Craig Mackay, who has increasingly come to the public notice as a photographer of rare sensitivity and talent, works in Brora, Sutherland. As a native Highlander he is keenly absorbed by the historical and cultural issues of that region. Although his work is undeniably local and specific, it also has universal appeal and reference.
As a boy, Mackay hunted and fished, activities which he still peruses. This contact with the natural world gave him an implicit understanding of the cycle of life and death which governs nature. It also allowed him to develop and strong spiritual connection with that world, with the understanding that if humanity is to survive it must also be governed by these natural processes. This idea of interconnectedness of things informs many religions and spiritual teachings, and lies at the root of, for example, Neil Gunn’s writings.
Mackay makes frequent reference to nature in his carefully composed and brilliantly crafted photographs. In An Ruaig 1 & 2 (The Chase 1 & 2) a dead fox is juxtaposed with a female form, in this instance a woman whose startling red hair provides a visual echo to the russet fox.
This technique of framing two contrasting elements, one human and the other natural, has been employed by Mackay in the past. But instead of suggesting dichotomy, two polarities, Mackay presents a middle ground.
For around these images coalesce the arguments of a socially and culturally divided Britain. On the one hand, those who defend fox-hunting as the inalienable right of the country dwellers and, on the other, those who condemn it as barbaric and anachronistic. Mackay seems to be stating that the truth, as with most things, lies somewhere in-between. The fox is part of the natural order but because of the delicate equilibrium that has been disrupted by man, the fox must be controlled.

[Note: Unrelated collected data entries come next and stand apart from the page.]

Relaxed surfaces of CsK2Au3Sb2 (R-3m)

Miller indices refer to the conventional cell with roughly a = 6.5 Å, c = 22.0 Å. A slab's termination, or an adsorbate's site, needn't be the most stable one. Unless it was free, the lattice is the bulk crystal's, which may come from another functional.

A (0001) slab (12 Au, 4 Cs, 8 K and 8 Sb atoms), relaxed in r2SCAN+rVV10:
32
Lattice="6.2943 0 0 0 10.902 0 0 0 30.8755" pbc="T T F"
Cs 0 0.008 8.565
Sb 3.147 9.1 9.787
Sb 0 3.621 9.855
K 0 7.088 10.005
K 3.147 2.058 10.146
Au 0 1.833 11.85
Au 3.147 7.336 11.831
Au 1.622 9.984 11.822
Au 4.672 9.984 11.822
Au 1.523 4.529 11.881
Au 4.771 4.529 11.881
K 0 7.28 13.534
K 3.147 1.808 13.576
Sb 3.147 5.488 13.749
Sb 0 10.865 13.747
Cs 0 3.647 15.416
Cs 3.147 9.072 15.46
Sb 3.147 1.854 17.128
Sb 0 7.231 17.127
K 0 0.009 17.299
K 3.147 5.439 17.342
Au 0 5.383 19.045
Au 1.624 8.19 18.995
Au 4.67 8.19 18.995
Au 3.147 10.886 19.026
Au 1.525 2.735 19.054
Au 4.769 2.735 19.054
K 0 10.661 20.729
K 3.147 5.631 20.87
Sb 3.147 9.098 21.021
Sb 0 3.619 21.088
Cs 3.147 1.809 22.311

A (0001) slab (6 Au, 2 Cs, 4 K and 4 Sb atoms), relaxed in r2SCAN+rVV10 with the first 8 atoms held:
16
Lattice="6.2943 0 0 -3.1471 5.451 0 0 0 29.2074" pbc="T T F"
Au 0 1.817 11.814
Au -1.574 4.543 11.814
Au 1.574 4.543 11.814
K 3.147 1.817 13.542
Sb 0 0 13.77
Cs 0 3.634 15.438
Sb 3.147 1.817 17.106
K 0 0 17.333
Cs 0 0 8.454
Sb 0 3.634 9.783
K 3.147 1.817 10.264
Au -1.564 2.731 19.055
Au 1.564 2.731 19.055
Au 0 5.44 19.055
Sb 0 3.634 20.995
K 0 0 21.078

Relaxed surfaces of GdSc15Ba16O40 (Pm)

Miller indices refer to the conventional cell with roughly a = 12.0 Å, b = 8.0 Å, c = 11.9 Å, beta = 90.0°. A slab's termination, or an adsorbate's site, needn't be the most stable one. Unless it was free, the lattice is the bulk crystal's, which may come from another functional.

A (010) slab (32 Ba, 2 Gd, 80 O and 30 Sc atoms, net moment 14 μB), relaxed in r2SCAN with the first 72 atoms held:
144
Lattice="11.8763 0 0 0.0002 11.9558 0 0 0 30.1601" pbc="T T F"
O 8.819 0.143 11.949
Sc 4.148 1.446 11.949
Sc 10.282 1.431 11.949
O 2.853 2.884 11.949
O 8.869 3.049 11.949
Sc 1.459 4.524 11.949
Sc 7.521 4.665 11.949
O 5.641 5.332 11.949
O 2.767 5.905 11.949
O 11.732 5.895 11.949
O 8.773 6.219 11.949
Gd 4.515 7.33 11.949
Sc 10.316 7.425 11.949
O 2.787 8.858 11.949
O 6.006 9.08 11.949
O 9.076 9.146 11.949
Sc 7.568 10.416 11.949
Sc 1.551 10.499 11.949
O 3.028 11.811 11.949
O 11.854 11.954 11.949
O 4.853 1.352 13.843
Ba 1.44 1.41 13.991
Ba 7.578 1.603 14.011
O 10.678 1.808 13.963
O 1.121 4.11 13.998
Ba 4.457 4.44 14.015
O 7.309 4.556 14.007
Ba 10.333 4.565 13.974
Ba 1.472 7.393 13.97
Ba 7.466 7.575 14.009
O 10.694 7.813 13.978
O 1.175 10.185 13.999
Ba 4.504 10.344 13.962
Ba 10.392 10.567 13.979
O 7.171 10.822 13.982
O 4.874 7.119 14.161
O 0.091 0.093 15.999
O 8.863 0.132 15.999
Sc 10.352 1.415 15.999
Sc 4.401 1.625 15.999
O 2.876 2.84 15.999
O 5.976 2.939 15.999
O 9.095 3.078 15.999
Sc 7.579 4.333 15.999
Sc 1.54 4.562 15.999
O 2.996 5.881 15.999
O 11.837 5.963 15.999
O 8.788 6.115 15.999
Sc 10.302 7.38 15.999
Sc 4.325 7.597 15.999
O 2.815 8.871 15.999
O 5.888 9.118 15.999
O 8.985 9.074 15.999
Sc 7.526 10.4 15.999
Sc 1.644 10.579 15.999
O 3.213 11.834 15.999
O 4.874 7.119 17.836
Ba 1.44 1.41 18.006
Ba 7.578 1.603 17.986
O 10.678 1.808 18.035
O 1.121 4.11 18
Ba 4.457 4.44 17.983
O 7.309 4.556 17.99
Ba 10.333 4.565 18.023
Ba 1.472 7.393 18.028
Ba 7.466 7.575 17.988
O 10.694 7.813 18.02
O 1.175 10.185 17.998
Ba 4.504 10.344 18.036
Ba 10.392 10.567 18.019
O 7.171 10.822 18.015
O 4.853 1.352 18.154
O 5.97 2.956 7.746
O 5.933 9.053 7.716
O 0.091 0.063 7.807
O 9.171 2.922 7.838
O 11.855 5.96 7.83
Sc 4.256 7.801 7.829
Sc 10.266 1.205 7.932
Sc 7.659 4.136 7.921
O 2.799 9.067 7.932
Sc 7.627 10.19 7.946
O 8.797 11.898 7.943
O 2.829 3.044 8.037
Sc 1.64 4.762 8.015
O 8.723 5.928 8.034
O 3.086 6.058 7.967
Sc 10.217 7.177 8.015
O 9.071 8.898 7.981
Sc 4.327 1.825 8.118
Sc 1.725 10.791 8.061
O 3.225 0.088 8.234
O 4.754 7.392 9.684
Ba 7.583 1.504 9.813
Ba 4.52 4.56 9.791
Ba 7.417 7.522 9.819
Ba 1.399 1.514 9.854
O 10.608 1.669 9.884
O 1.134 4.238 9.898
O 7.317 4.358 9.857
Ba 10.345 4.482 9.864
Ba 1.499 7.475 9.87
O 10.672 7.686 9.915
O 1.183 10.255 9.909
Ba 4.545 10.326 9.886
Ba 10.397 10.482 9.86
O 7.22 10.629 9.874
O 4.928 1.55 10.1
O 8.953 0.082 20.001
Sc 4.392 1.567 20.005
Sc 1.507 4.484 20.048
O 0.029 6.037 20.045
O 8.874 6.047 20.042
Sc 10.301 7.393 20.044
O 2.755 8.852 20.011
Sc 7.525 10.485 20.044
O 0.209 0.196 20.058
Sc 10.36 1.424 20.055
O 2.895 2.814 20.1
O 9.105 3.092 20.101
Sc 7.481 4.436 20.098
Gd 4.488 7.407 20.063
O 5.983 9.119 20.073
O 9.018 9.127 20.107
Sc 1.697 10.589 20.086
O 5.958 5.75 20.215
O 2.951 5.775 20.23
O 3.349 11.784 20.439
O 5.986 2.694 20.551
O 0.859 3.879 21.835
O 6.826 11.248 21.812
Ba 1.373 7.496 21.941
O 1.026 10.069 21.885
Ba 4.738 4.65 22.029
Ba 10.311 4.569 22.003
Ba 7.437 7.212 21.972
O 10.652 7.755 22.012
Ba 10.451 10.415 21.978
Ba 1.197 1.464 22.092
O 10.533 1.558 22.119
Ba 7.831 1.656 22.089
Ba 4.641 10.074 22.092
O 7.542 4.603 22.251
O 4.756 7.429 22.347
Relaxed structures: GeSc2Te4

In a sheet of GeSc2Te4, one Sc atom in 8 was replaced by Hg or Pb. All runs used one cell of 28 atoms, in which the atoms and the in-plane lattice relaxed.

Hg substituting for Sc in a sheet of GeSc2Te4, 1 in 8, relaxed in PBEsol (VASP):
28
Lattice="8.2144 0 0 -4.1072 7.1139 0 0 0 23.3982" pbc="T T F"
Te -2.054 3.557 6.465
Te 2.054 3.567 6.505
Te 0.009 7.109 6.505
Te 4.098 7.109 6.505
Sc -0.008 2.376 7.996
Sc 4.116 2.376 7.996
Sc -2.054 5.919 7.996
Sc 2.054 5.928 8.075
Te 2.054 1.186 9.892
Te 6.161 1.211 9.901
Te -0.022 4.73 9.901
Te 4.129 4.73 9.901
Ge 2.054 3.562 11.582
Ge 0.004 7.111 11.582
Ge 4.103 7.111 11.582
Ge -2.054 3.557 11.925
Te 0.039 2.349 13.418
Te 4.068 2.349 13.418
Te 2.054 5.928 13.358
Te -2.054 5.974 13.418
Sc 6.161 1.238 15.161
Sc -0.045 4.717 15.161
Sc 4.152 4.717 15.161
Hg 2.054 1.186 16.596
Te -2.054 3.557 16.783
Te 2.054 3.898 16.931
Te 0.295 6.943 16.931
Te 3.812 6.943 16.931

Pb substituting for Sc in a sheet of GeSc2Te4, 1 in 8, spin-polarized, relaxed in PBEsol (VASP):
28
Lattice="8.2726 0 0 -4.1363 7.1643 0 0 0 23.3982" pbc="T T F"
Te -2.068 3.582 6.545
Te 2.068 3.588 6.561
Te 0.005 7.161 6.561
Te 4.131 7.161 6.561
Sc -0.002 2.389 8.044
Sc 4.139 2.389 8.044
Sc -2.068 5.968 8.044
Sc 2.068 5.97 8.089
Te 2.068 1.194 9.949
Te 6.204 1.206 9.943
Te -0.01 4.77 9.943
Te 4.147 4.77 9.943
Ge 2.068 3.586 11.641
Ge 0.003 7.162 11.641
Ge 4.133 7.162 11.641
Ge -2.068 3.582 11.826
Te 0.001 2.387 13.401
Te 4.135 2.387 13.401
Te -2.068 5.971 13.401
Te 2.068 5.97 13.373
Sc 6.204 1.224 15.218
Sc -0.026 4.761 15.218
Sc 4.163 4.761 15.218
Pb 2.068 1.194 15.782
Te -2.068 3.582 16.77
Te 2.068 3.9 16.938
Te 0.275 7.006 16.938
Te 3.861 7.006 16.938
Relaxed structures: RuCoGa2

One point defect at a time was put into RuCoGa2: Ga vacancy; Ru-on-Ga antisite. The perfect cell has 32 atoms. Its lattice was held, and the atoms relaxed.

A neutral Ga vacancy in RuCoGa2 (Fm-3m), 32-atom cell, relaxed in r2SCAN:
{"group": "F-43m", "cell": {"a": 11.717}, "sites": [["Co", "16e", 0.1243, 0.1243, 0.6243], ["Co", "16e", 0.1265, 0.1265, 0.1265], ["Ga", "4b", 0, 0, 0.5], ["Ga", "4c", 0.25, 0.25, 0.25], ["Ga", "4d", 0.25, 0.25, 0.75], ["Ga", "24f", 0, 0, 0.2446], ["Ga", "24g", 0, 0.25, 0.75], ["Ru", "16e", 0.1242, 0.1242, 0.3758], ["Ru", "16e", 0.1246, 0.1246, 0.8754]]}

A neutral Ga vacancy in RuCoGa2 (Fm-3m), 32-atom cell, relaxed in PBEsol:
{"group": "F-43m", "cell": {"a": 11.688}, "sites": [["Co", "16e", 0.1243, 0.1243, 0.6243], ["Co", "16e", 0.1265, 0.1265, 0.1265], ["Ga", "4b", 0, 0, 0.5], ["Ga", "4c", 0.25, 0.25, 0.25], ["Ga", "4d", 0.25, 0.25, 0.75], ["Ga", "24f", 0, 0, 0.2449], ["Ga", "24g", 0.0003, 0.25, 0.75], ["Ru", "16e", 0.1242, 0.1242, 0.3758], ["Ru", "16e", 0.1243, 0.1243, 0.8757]]}

A neutral Ga vacancy in RuCoGa2 (Fm-3m), 32-atom cell, relaxed in r2SCAN+rVV10:
{"group": "F-43m", "cell": {"a": 11.682}, "sites": [["Co", "16e", 0.1243, 0.1243, 0.6243], ["Co", "16e", 0.1264, 0.1264, 0.1264], ["Ga", "4b", 0, 0, 0.5], ["Ga", "4c", 0.25, 0.25, 0.25], ["Ga", "4d", 0.25, 0.25, 0.75], ["Ga", "24f", 0, 0, 0.2449], ["Ga", "24g", 0.0001, 0.25, 0.75], ["Ru", "16e", 0.1242, 0.1242, 0.3758], ["Ru", "16e", 0.1243, 0.1243, 0.8757]]}

A neutral Ru-on-Ga antisite in RuCoGa2 (Fm-3m), 32-atom cell, spin-polarized, relaxed in r2SCAN (doubtful):
{"group": "F-43m", "cell": {"a": 11.717}, "sites": [["Co", "16e", 0.1257, 0.1257, 0.6257], ["Co", "16e", 0.1259, 0.1259, 0.1259], ["Ga", "4b", 0, 0, 0.5], ["Ga", "4c", 0.25, 0.25, 0.25], ["Ga", "4d", 0.25, 0.25, 0.75], ["Ga", "24f", 0, 0, 0.249], ["Ga", "24g", 0.0003, 0.25, 0.25], ["Ru", "4a", 0, 0, 0], ["Ru", "16e", 0.1246, 0.1246, 0.3754], ["Ru", "16e", 0.126, 0.126, 0.874]]}

A neutral Ru-on-Ga antisite in RuCoGa2 (Fm-3m), 32-atom cell, spin-polarized, relaxed in PBEsol:
{"group": "F-43m", "cell": {"a": 11.688}, "sites": [["Co", "16e", 0.1256, 0.1256, 0.1256], ["Co", "16e", 0.126, 0.126, 0.626], ["Ga", "4b", 0, 0, 0.5], ["Ga", "4c", 0.25, 0.25, 0.25], ["Ga", "4d", 0.25, 0.25, 0.75], ["Ga", "24f", 0, 0, 0.2488], ["Ga", "24g", 0.0004, 0.25, 0.25], ["Ru", "4a", 0, 0, 0], ["Ru", "16e", 0.1249, 0.1249, 0.3751], ["Ru", "16e", 0.1255, 0.1255, 0.8745]]}

A neutral Ru-on-Ga antisite in RuCoGa2 (Fm-3m), 32-atom cell, spin-polarized, relaxed in r2SCAN+rVV10 (doubtful):
{"group": "F-43m", "cell": {"a": 11.682}, "sites": [["Co", "16e", 0.1257, 0.1257, 0.6257], ["Co", "16e", 0.1258, 0.1258, 0.1258], ["Ga", "4b", 0, 0, 0.5], ["Ga", "4c", 0.25, 0.25, 0.25], ["Ga", "4d", 0.25, 0.25, 0.75], ["Ga", "24f", 0, 0, 0.2491], ["Ga", "24g", 0.0003, 0.25, 0.25], ["Ru", "4a", 0, 0, 0], ["Ru", "16e", 0.1247, 0.1247, 0.3753], ["Ru", "16e", 0.126, 0.126, 0.874]]}

Relaxed structures: Ta4CoSi

One point defect at a time was put into Ta4CoSi: Ta-on-Si antisite; Ta vacancy. The perfect cell has 24 atoms. Its lattice was held, and the atoms relaxed.

Ta4CoSi (I422), relaxed in r2SCAN+SOC:
{"group": "I422", "cell": {"a": 6.152, "c": 4.972}, "sites": [["Co", "2a", 0, 0, 0], ["Si", "2b", 0, 0, 0.5], ["Ta", "8j", 0.1605, 0.3395, 0.75]]}

A neutral Ta-on-Si antisite in Ta4CoSi (I422), 24-atom cell, relaxed in r2SCAN:
{"group": "I422", "cell": {"a": 8.704, "c": 9.946}, "sites": [["Co", "4c", 0, 0.5, 0], ["Co", "4e", 0, 0, 0.2473], ["Si", "2b", 0, 0, 0.5], ["Si", "4d", 0, 0.5, 0.25], ["Ta", "2a", 0, 0, 0], ["Ta", "16k", 0.0865, 0.2493, 0.3738], ["Ta", "16k", 0.0952, 0.2607, 0.8736]]}

A neutral Ta-on-Si antisite in Ta4CoSi (I422), 24-atom cell, relaxed in PBEsol:
{"group": "I422", "cell": {"a": 8.662, "c": 9.896}, "sites": [["Co", "4c", 0, 0.5, 0], ["Co", "4e", 0, 0, 0.2478], ["Si", "2b", 0, 0, 0.5], ["Si", "4d", 0, 0.5, 0.25], ["Ta", "2a", 0, 0, 0], ["Ta", "16k", 0.0868, 0.2492, 0.374], ["Ta", "16k", 0.0956, 0.2601, 0.8736]]}

A neutral Ta-on-Si antisite in Ta4CoSi (I422), 24-atom cell, relaxed in r2SCAN+SOC:
{"group": "I422", "cell": {"a": 8.7, "c": 9.944}, "sites": [["Co", "4c", 0, 0.5, 0], ["Co", "4e", 0, 0, 0.2469], ["Si", "2b", 0, 0, 0.5], ["Si", "4d", 0, 0.5, 0.25], ["Ta", "2a", 0, 0, 0], ["Ta", "16k", 0.0865, 0.2492, 0.3738], ["Ta", "16k", 0.0952, 0.2608, 0.8737]]}

A neutral Ta vacancy in Ta4CoSi (I422), 24-atom cell, relaxed in r2SCAN:
23
Lattice="0 6.1548 -4.9729 6.1548 0 4.9729 6.1548 0 -4.9729" pbc="T T T"
Ta 5.128 4.071 -6.272
Ta 8.221 5.173 -6.154
Co 6.139 6.09 -4.958
Si 3.098 3.081 -4.946
Si 9.161 3.066 -4.899
Ta 10.25 5.196 -3.753
Ta 8.25 0.931 -3.737
Ta 5.321 2.243 -3.73
Ta 0.993 4.07 -3.73
Ta 4.009 5.172 -3.722
Si 6.143 6.084 -2.56
Si 6.159 0.021 -2.514
Co 3.093 3.095 -2.462
Co 9.167 3.062 -2.501
Ta 4.097 0.996 -1.257
Ta 0.978 2.048 -1.318
Ta 8.25 5.144 -1.305
Ta 10.228 1.019 -1.229
Ta 7.148 2.051 -1.187
Ta 5.126 4.056 -1.169
Co 0.017 0.015 -0.025
Ta 5.17 2.093 1.243
Ta 8.274 1.018 1.267

A neutral Ta vacancy in Ta4CoSi (I422), 24-atom cell, relaxed in PBEsol:
23
Lattice="0 6.1248 -4.9482 6.1248 0 4.9482 6.1248 0 -4.9482" pbc="T T T"
Ta 5.115 4.044 -6.24
Ta 8.185 5.154 -6.127
Si 3.087 3.062 -4.924
Si 9.096 3.058 -4.871
Co 6.114 6.065 -4.934
Ta 8.211 0.924 -3.714
Ta 5.304 2.242 -3.711
Ta 0.989 4.052 -3.711
Ta 3.987 5.148 -3.708
Ta 10.195 5.17 -3.734
Si 6.12 6.034 -2.552
Si 6.124 0.025 -2.498
Co 3.079 3.079 -2.455
Co 9.127 3.052 -2.489
Ta 0.966 2.036 -1.313
Ta 8.217 5.123 -1.295
Ta 4.069 0.994 -1.249
Ta 10.181 1.006 -1.225
Ta 7.107 2.052 -1.182
Ta 5.098 4.029 -1.161
Co 0.017 0.017 -0.019
Ta 5.144 2.082 1.237
Ta 8.232 1.007 1.26

A neutral Ta vacancy in Ta4CoSi (I422), 24-atom cell, relaxed in r2SCAN+SOC:
23
Lattice="0 6.1517 -4.9718 6.1517 0 4.9718 6.1517 0 -4.9718" pbc="T T T"
Ta 5.126 4.069 -6.27
Ta 8.216 5.169 -6.153
Co 6.135 6.085 -4.957
Si 3.096 3.08 -4.945
Si 9.157 3.066 -4.898
Ta 10.246 5.193 -3.752
Ta 8.245 0.933 -3.736
Ta 5.318 2.242 -3.729
Ta 0.992 4.068 -3.729
Ta 4.009 5.17 -3.721
Si 6.141 6.081 -2.559
Si 6.156 0.021 -2.512
Co 3.092 3.092 -2.462
Co 9.161 3.06 -2.501
Ta 4.094 0.995 -1.257
Ta 0.979 2.048 -1.316
Ta 8.245 5.141 -1.305
Ta 10.222 1.019 -1.229
Ta 7.145 2.05 -1.188
Ta 5.124 4.055 -1.17
Co 0.016 0.017 -0.024
Ta 5.166 2.09 1.243
Ta 8.269 1.018 1.266

Relaxed crystal structures

Lu2CrF8 (Cmmm), relaxed in r2SCAN+U:
{"group": "Cmmm", "cell": {"a": 17.524, "b": 5.839, "c": 4.265}, "sites": [["Cr", "2a", 0, 0, 0], ["Lu", "4g", 0.3384, 0, 0], ["F", "8p", 0.0779, 0.2357, 0], ["F", "4e", 0.25, 0.25, 0], ["F", "4h", 0.3403, 0, 0.5]]}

What Ted Hughes described as the ” sudden sharp hot stink of fox” seems to pervade the photograph.
Mackay’s photographs are rarely neutral aesthetic statements. In a series of three works which show slaughtered sheep ” the animals death”, although actual, is also symbolic, signalling the end of that historical process begun over 150 years ago, when landowners such a the Duke of Sutherland cleared people from fertile land such as Strathnaver to make way for the new economics of sheep farming. Sheep are now almost worthless within the Highland economy and in most places remain only as a conduit though which to attract subsidy.